In the well-argued background section, the societal developments around alcohol consumption, involving both gender and class, is elegantly described. The authors thereby place their study within contemporary discussions around risks of binge drinking, ‘determined drunkenness’, the alcohol industry’s influence (as for example development of new beverages targeting young people and women in particular), and the particular focus in the media on the drinking practices among working class youth. By also taking the ‘neo-liberal social order’ and how rationality, self-control and moderation is at the heart of neo-liberal subjectivity (p. 460) in to discussion, the authors emphasize in more detail the gendered and classed processes around excessive drinking. As the above idea of the neo-liberal subject is based on middle-class values, excessive drinking by for example middle or upper class men in private settings (e.g. university sports teams) are to some extend condoned, unlike public display of determined drunkenness by young working class men. When it comes to public display of determined drunkenness by women, Griffin et al. argue that this, in general, is seen as unacceptable and unrespectable behavior, while public display of drunkenness by (white) working class women in particular is ‘frequently constituted as the epitome of feckless excess’ (p. 461). These points, however, do not only serve as a point of departure for the data analysis – they are also what this article sets out to nuance and even question based on focus group interviews with young alcohol users. By taking a situational perspective and a point of departure in the empirical data (i.e. young peoples’ own accounts) the authors successfully show the complexity of young people’s stories about excessive drinking.

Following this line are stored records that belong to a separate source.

First-principles data

At the HISS level, interstitial O in amorphous In-Ga-Zn oxide (In:Ga:Zn = 1:3:2) (at a site where it rests at charge 0 as a peroxide ion, with O bonded to Ga at 1.92 Å, Zn at 2.12 Å, and O bonded to Ga at 1.89 Å, Zn at 2.00 Å) (remark: a learned potential made the glass; not checked against measurements, and a related check on crystals missed; a single hole may be bound too weakly; one site in one model) shows an effective U parameter (correlation energy) of -0.87 eV.
At the HSE06 (relaxed in HSE06) level, an interstitial O2 molecule in amorphous In-Zn oxide (In:Zn = 5:1) (at a site beside a void where it rests at charge 0 as a triplet O2 molecule, with O bonded to In at 2.37 Å, In at 2.44 Å, and O bonded to no metal) (remark: a learned potential made the glass; not checked against measurements, and a related check on crystals missed; one site in one model; includes a lasting rearrangement of the glass) shows an effective U parameter (correlation energy) of 0.62 eV.
According to HSE06 hybrid DFT, an interstitial O2 molecule in amorphous In-Ga-Zn oxide (In:Ga:Zn = 1:2:1) (at a site beside a void where it rests at charge 0 as a triplet O2 molecule, with O bonded to no metal, and O bonded to no metal) (remark: a learned potential made the glass; not checked against measurements, and a related check on crystals missed; one site in one model) has an effective U parameter (correlation energy) of 0.48 eV.
At the r2SCAN meta-GGA level, a peroxide defect formed by hole self-trapping (charge state +2) in a-InGaZnO4 (cooling rate 270 K/ps) (on atoms within a few Å of an O site at the top of the valence band, originally bonded to Zn at 1.95 Å, In at 2.10 Å, Ga at 2.12 Å, Ga at 2.13 Å) (remark: a learned potential made the glass; not checked against measurements, and a related check on crystals missed; a single hole may be bound too weakly; one site in one model; includes a lasting rearrangement of the glass; the holes would rather be in the valence band) shows an effective U parameter (correlation energy) of 0.69 eV.
At the r2SCAN meta-GGA level, O vacancy near the amorphous Al2O3/amorphous SiO2 interface (4.4 Å into the amorphous Al2O3 from interface 1, at a site bonded to 3 Al) (remark: one site in one model; the same calculation in HSE06 missed its lab check) shows an effective correlation energy U_eff at charge state -1 of -0.10 eV.
At the r2SCAN meta-GGA level, N on O's site in amorphous In-Zn oxide (In:Zn = 1:5) (at an O site originally bonded to Zn at 1.94 Å, Zn at 1.96 Å, Zn at 1.96 Å, Zn at 2.03 Å) (remark: a learned potential made the glass; not checked against measurements, and a related check on crystals missed; a single hole may be bound too weakly; one site in one model) shows an effective U parameter (correlation energy) of 0.50 eV.
According to DD-PBE0, oxygen interstitial defect in a-Ga-Zn-O, Ga/Zn = 1/1 (at a site where it rests at charge 0 as a peroxide ion, with O bonded to Ga at 1.98 Å, Zn at 2.15 Å, and O bonded to Ga at 1.92 Å, Zn at 1.98 Å, Zn at 2.15 Å) (remark: a learned potential made the glass; not checked against measurements, and a related check on crystals missed; a single hole may be bound too weakly; one site in one model) has an effective U parameter (correlation energy) of -1.20 eV.
At the HISS level, interstitial O in amorphous In-Ga-Zn oxide (In:Ga:Zn = 3:2:1) (at a site where it rests at charge 0 as a peroxide ion, with O bonded to In at 2.11 Å, In at 2.34 Å, In at 2.56 Å, and O bonded to In at 2.17 Å, In at 2.26 Å, In at 2.31 Å) (remark: a learned potential made the glass; not checked against measurements, and a related check on crystals missed; a single hole may be bound too weakly; one site in one model; includes a lasting rearrangement of the glass) shows an effective U parameter (correlation energy) of -0.99 eV.
At the TASK level, O interstitial near the amorphous SiO2/amorphous InGaZnO4 interface (6.2 Å into the amorphous InGaZnO4 from interface 2, bonded to 1 In + 1 O + 1 Zn at charge +2, bonded to 2 Ga + 1 In + 1 Zn at charge -2) (remark: one site in one model; includes a wider rearrangement of the stack; the defect moves or rebonds away from this site; not converged with the cell's size; its depth differs with its charge; the same calculation in HSE06 missed its lab check) shows an effective correlation energy U_eff at charge state -1 of -0.36 eV.
At the r2SCAN meta-GGA level, interstitial H near the interface of HfO2 on In-terminated InP(001) (0.1 Å into the amorphous HfO2 from interface 2, the lower cation-terminated (001) face of InP against HfO2, bonded to 1 O at charge +1, bonded to 1 O at charge -1) (remark: one site in one model; includes a wider rearrangement of the stack; the H stays a proton, with its electrons on the stack's own atoms; the same calculation in HSE06 missed its lab check) shows an effective correlation energy U_eff at charge state 0 of -0.68 eV.
At the HISS level, V_O near the m-HfO2(001)/a-SiO2 interface (4.8 Å into the amorphous SiO2 from interface 1, at a site bonded to 2 Si) (remark: one site in one model; the same calculation in HSE06 missed its lab check) shows an effective correlation energy U_eff at charge state +1 of -0.71 eV.
At the DD-PBE0 level, interstitial O in amorphous In-Ga-Zn oxide (In:Ga:Zn = 2:1:1) (at a site where it rests at charge 0 as a peroxide ion, with O bonded to In at 2.25 Å, In at 2.38 Å, In at 2.43 Å, and O bonded to In at 2.27 Å, Ga at 2.34 Å, In at 2.47 Å) (remark: a learned potential made the glass; not checked against measurements, and a related check on crystals missed; a single hole may be bound too weakly; one site in one model; includes a lasting rearrangement of the glass) shows an effective U parameter (correlation energy) of -0.48 eV.
At the HISS level, a missing O atom near the interface of Al2O3 on In0.5Ga0.5As(001) terminated by cations (5.8 Å into the amorphous Al2O3 from interface 2, the lower cation-terminated (001) face of In0.5Ga0.5As against Al2O3, at a site bonded to 3 Al) (remark: one site in one model; a nearby site is lower; a lower state of another sort isn't counted; not converged with the cell's size; a lower structure may be missing; the same calculation in HSE06 missed its lab check) shows an effective correlation energy U_eff at charge state +1 of -0.03 eV.
According to HSE06 (relaxed in HSE06), O interstitial in amorphous In-Ga-Zn-O (In:Ga:Zn = 2:1:2) (mean over sites) (remark: a learned potential made the glass; not checked against measurements, and a related check on crystals missed) has an effective U parameter (correlation energy) of -0.87 eV.
According to HSE06 hybrid DFT, the peroxide state of self-trapped holes (charge +2) in amorphous In-Ga oxide with cation ratio In:Ga = 2:1 (on atoms within a few Å of an O site at the top of the valence band, originally bonded to Ga at 1.88 Å, In at 2.09 Å, In at 2.55 Å) (remark: a learned potential made the glass; not checked against measurements, and a related check on crystals missed; a single hole may be bound too weakly; one site in one model) has an effective U parameter (correlation energy) of -0.72 eV.
According to HISS, a silicon dangling bond with three silicon back bonds near the interface of aluminum-doped HfO2 on SiO2/Si(001) (0.7 Å into the Si from interface 4, the lower (001) face of Si against SiO2) (remark: one site in one model; the same calculation in HSE06 failed its lab check) has an effective correlation energy U_eff at charge state 0 of 1.13 eV.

The focus groups consist of established friendship groups among working class youth and middle class youth, respectively. This allows the authors to take the group dynamics in which the drinking stories arise into account analytically, as well as how class and gender play a role when drinking stories are established and legitimized in friendship groups and how they become meaningful, on both an individual and a group level. In that sense, the method used matches the analytical ambition in understanding the collective function of ‘passing out stories’ really well. The analysis, therefore, foregrounds the complexity of excessive drinking stories, i.e. how different perspectives and/or meanings become important in the young people’s accounts of passing out: for some it is embarrassing, whilst for others it is what makes it ‘a good night out’ and a ‘funny story’. For example, some young middle-class women distance themselves from the loss of (self-)control which is associated with excessive drinking, whereas others balance their stories in order for them both to transgress the bounds of (middle class) femininity, but without losing their respectability. In terms of the young male participants, the authors for example show how determined drunkenness is constituted as a voluntary engagement, yet with embodied experiences of disgust and unpleasantness. It is not something that is to be avoided, but is actually desirable, what exactly makes excessive drinking a transgressive experience and fuel for identity work. In that sense, the authors show how ‘passing out’ stories come to function as counter-narratives to the neo-liberal social order in which self-control and individual rationality stand out as key deeds.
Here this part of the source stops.